They had acquired well-documented evidence that his family has secret ownership stakes in the country’s largest businesses including banks, construction companies, gold mines and phone companies. Maybe he was “Thief of the Year.”
Meet Azerbaijan’s First Lady, president of the Heydar Aliyev Foundation, UNESCO Goodwill Ambassador, chair of the Organizing Committee of the Eurovision Song Contest, winner of the 2014 “Olympic Excellence” Special Honorary Prize of the International Olympic Academy for promotion of Olympic values, vice-president of the Azerbaijan National Olympic Committee, Member of the Azerbaijani Parliament, vice-president of the ruling YAP – Yeni Azerbaijan Party – (take breath ) . . . Chairperson of the Baku 2015 European Games Organizing Committee, Mehriban Aliyeva, neé Pashayev.
Mehriban and Michael – and sometimes Sonny – live well, according to another Wiki-leaked US embassy cable. “There appeared to be an eerie sense of disconnect between President Aliyev’s personal, private residence and the socioeconomic conditions for average Baku residents,” reported the ambassador in 2007. He and other diplomats were taken aback at the “ostentatious display and opulence” at the ruling couple’s beach-front dacha with its “stunning” views of the Caspian.
It was prescient of Mehriban to take the Presidency of the Azerbaijan Gymnastics Federation in 2002. These Games feature Rhythmic and Artistic Gymnastics in the spectacular new National Gymnastic Arena, described by the Financial Times as “a delightful essay in architecture parlante,” built by Pasha Construction. Yes, its her clan and their conglomerate includes several banks, including Pasha Bank, Pasha Insurance, a TV station and much, much more. They are probably the richest tribe in this land, the size of Ireland but with twice the oil of Texas.
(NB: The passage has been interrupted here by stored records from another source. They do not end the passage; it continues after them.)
Simulation summary

LDA run on Nb2Si2CGe3 in Cmm2 finished: mean density of states in a window of roughly ±0.4 eV centred on EF = 0.416 states/eV per atom
LDA run on NbP in Fm-3m finished: average volume per atom = 15.6 Å³ per atom
SevenNet-l3i5 (machine-learned potential) run on ScPb2TaO6 in Amm2, +2.4% biaxial strain in the (010) plane finished: strain energy = 9.744 meV/atom, mean in-plane stress σ∥ (positive = tensile) = 4.381 GPa
AM05 run on hexagonal NiSe finished: mean density of states in a window of roughly ±0.2 eV centred on EF = 0.655 states/eV per atom, average Fermi velocity = 4.026 10⁵ m/s
MACE-MPA-0 (machine-learned potential) run on HfTi2Ta2N5 in R3m finished: lowest zone-centre optic mode frequency (negative when imaginary) = 24.65 cm-1
vdW-DF-C09 run on ordered InSe0.75S0.25 in P3m1 finished: harmonic mean of the directional hole effective masses = 0.109 mₑ
PBEsol run on m-LaNbO4, -1% biaxial strain in the (010) plane finished: average volume per atom = 13.5 Å³ per atom [measured: unstrained LaNbO4 (C2/c): volume = 13.85 Å³/atom (diffraction)]
PBE run on Ca6GaN5 in P6_3/mcm, on the lattice of Sr6GaN5 finished: electron effective mass m* = 0.30 mₑ
LAK run on Sb2Se2Te, two-dimensional (2D) nanosheet, -1.5% biaxial strain in its plane (remark: doubtful) finished: VBM depth below vacuum = 5.60 eV
PBEsol run on TeMoO6 in P4/mbm, at 10 GPa (remark: doubtful) finished: harmonic mean of the directional hole effective masses = 1.737 mₑ
HSE06 run on GaAlO3 in R3m finished: theoretical energy gap = 4.80 eV [measured: GaAlO3 (alloy, R-3c): band gap = 6.45 eV (film, XPS energy-loss onset)]
PBE run on Sb in P6_3/mmc (remark: doubtful) finished: mean density of states in a window of roughly ±0.4 eV centred on EF = 0.455 states/eV per atom
MACE-MPA-0 (machine-learned potential) run on Hf5ZrN6 in P-6m2 finished: lowest zone-centre optic mode frequency (negative when imaginary) = 60.34 cm-1
PBE run on WCrB8 in C2/m, +3.6% biaxial strain in the (001) plane finished: cell parameter a = 7.744 angstrom, lattice parameter b = 3.031 angstrom, c = 7.340 angstrom, ρ = 6.282 g/cm³, mean nearest-neighbor separation = 1.862 angstrom, distance from boron to the closest atom in its first coordination shell = 1.775 angstrom
PBEsol run on AlB2-type NbB2 in P6/mmm (remark: without LO-TO splitting) finished: maximum zone-center phonon frequency (no LO-TO splitting) = 810 cm-1
LDA run on CdSn2CuO4 in P4mm, at 1 GPa (remark: doubtful) finished: mean density of states in a window of roughly ±0.2 eV centred on EF = 0.123 states/eV per atom
CHGNet 0.3.0 (machine-learned potential) run on CdCo2O3 in Cm finished: average volume per atom = 13.7 Å³ per atom
r2SCAN run on RhAl3 in Pm-3m finished: average volume per atom = 14.3 Å³ per atom
PBEsol0 run on ordered HgS0.5Se0.5 in P-4m2, -0.5% biaxial strain in the (001) plane finished: theoretical energy gap = 0.00 eV
LDA run on Ta in Fm-3m finished: mean density of states in a window of roughly ±0.2 eV centred on EF = 1.255 states/eV per atom, average Fermi velocity = 5.527 10⁵ m/s
PBEsol run on HfSnO4 in Cmmm, +1% uniaxial strain along [010] finished: electron effective mass m* = 0.33 mₑ
r2SCAN run on MnInF5 in Cmcm finished: net spin moment = 0.00 μB per atom
PBE run on MoSi2-type TaNi2 finished: mean density of states in a window of roughly ±0.2 eV centred on EF = 0.450 states/eV per atom, average Fermi velocity = 4.103 10⁵ m/s
rSCAN run on CuF2, two-dimensional (2D) nanosheet finished: electron affinity = 6.41 eV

The bus carrying them “sped toward the Presidential dacha through roads that were completely cleared of traffic.” Lunch took four hours and “guests were treated to plenty of caviar, sturgeon, and wine, interspersed with frequent vodka/wine toasts . . . There were several underground saunas and an enormous indoor swimming pool. An indoor fountain and gold trimming throughout underscored the extravagance.”
THE FIRST LADY’S PROPAGANDA MACHINE is driven from a substantial, detached redbrick house in the pleasant Buckinghamshire countryside to the north of London. Former Guardian athletics reporter Duncan MacKay was declared bankrupt in 2010 for unpaid billson a previous sports website but has recovered to build an empire of interlocking online publications. They generate remarkably favourable coverage of the International Olympic Committee, its wealthiest individual member, cities hoping to host Summer and Winter Games and martial arts federations. And the Corleones of the Caspian.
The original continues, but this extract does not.